TASK:
What does the news article about a first-grade teacher's project say on these points?
(a) Which section and edition are listed for it?
(b) What line had Carolyn Wojtera read somewhere and kept remembering?
(c) Which art teacher helped come up with the program?

PASSAGE TO READ:

........

ROANOKE TIMES

                         Roanoke Times
                 Copyright (c) 1995, Landmark Communications, Inc.

DATE: SATURDAY, November 13, 1993                   TAG: 9311160268
SECTION: CURRENT                    PAGE: NRV-3   EDITION: NEW RIVER VALLEY 
SOURCE: By MELISSA DeVAUGHN STAFF WRITER
DATELINE: RADFORD                                LENGTH: Medium


TEACHER PLANTS SEES OF LEARNING

First-grade teacher Carolyn Wojtera had read the line ``the fine art of literacy'' somewhere and kept remembering it while trying to develop a new and exciting project for her first-graders at McHarg Elementary School.

Little did she know that the program she and art teacher Michelle Saunders came up with would receive national recognition.

........

SUPPLIED DATA:
DFT results

HSE06 predicts that the Si–C complex (Si_Hf–C_O) in monoclinic hafnium(IV) oxide in P21/c, No. 14 (charge +1, spin 1/2, on the O site with 4 Hf at a mean 2.20 Å, about C1 symmetry, nucleus: O with 1 C at 1.44 Å and 3 Hf at 2.12 to 2.37 Å, 1.44 Å from the atom with the most spin) (remark: this charge is never the stable one) has a Np↑ − Np↓ in the atom's PAW sphere of 0.077 electrons.
HSE06 gives the O–Ge complex (O_i–Ge_Si) in quartz (silicon(IV) oxide) in P3221, No. 154 (charge +1, spin 1/2, about C1 symmetry, nucleus: O with 2 Si at 1.59 to 1.63 Å, 3.17 Å from the atom with the most spin) a Np↑ − Np↓ in the atom's PAW sphere of 0.019 electrons.
HSE06 gives Mn on the Ga site in wurtzite gallium mononitride in P63mc, No. 186 (charge 0, spin 2, about C3v symmetry, nucleus: N with 1 Mn at 1.91 Å and 3 Ga at 1.97 to 1.98 Å, 1.91 Å from the atom with the most spin) a Np↑ − Np↓ in the atom's PAW sphere of -0.088 electrons.
HSE06 gives the H–Cl complex (H_i–Cl_O) in corundum (aluminum(III) oxide) (charge +1, spin 1/2, about C1 symmetry, nucleus: O with 4 Al at 1.78 to 1.97 Å, 2.09 Å from the atom with the most spin) (remark: this charge is never the stable one) a Np↑ − Np↓ in the atom's PAW sphere of 0.041 electrons.
HSE06 gives the vacancy–C complex (Vac_N–C_N) in beta-trisilicon tetranitride (charge +1, spin 1/2, on the N site with 3 Si at a mean 1.74 Å and the N site with 3 Si at a mean 1.74 Å, about C1 symmetry, nucleus: N with 3 Si at 1.73 to 1.75 Å, 3.09 Å from the atom with the most spin) (remark: this charge is never the stable one) a Np↑ − Np↓ in the atom's PAW sphere of 0.016 electrons.
HSE06 gives Cu on the Si site in sinoite (disilicon dinitride oxide) (charge -1, spin 1, about C1 symmetry, nucleus: O with 1 Si at 1.59 Å and 1 Cu at 1.82 Å, 1.82 Å from the atom with the most spin) a Np↑ − Np↓ in the atom's PAW sphere of 0.102 electrons.
HSE06 predicts that the F–F complex (F_i–F_O) in InGaZnO4 (indium gallium zinc oxide) in P2/m, No. 10 (Ga and Zn ordered in rows, charge +2, spin 1, on the O site with 2 Ga and 2 Zn at a mean 1.99 Å, about C1 symmetry, nucleus: O with 1 Ga at 1.90 Å and 2 Zn at 2.00 Å, 6.61 Å from the atom with the most spin) (remark: the defect's images may have set the spin's place) has a Np↑ − Np↓ in the atom's PAW sphere of 0.386 electrons.
HSE06 gives Ge on the N site in wurtzite aluminium nitride in P63mc, No. 186 (charge 0, spin 1/2, about C1 symmetry, nucleus: N with 4 Al at 1.87 to 1.89 Å, 3.13 Å from the atom with the most spin, mean of 2 alike) a Np↑ − Np↓ in the atom's PAW sphere of 0.019 electrons.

........

SOLUTION:
(a) Section: Current; edition: New River Valley
(b) "the fine art of literacy"
(c) Michelle Saunders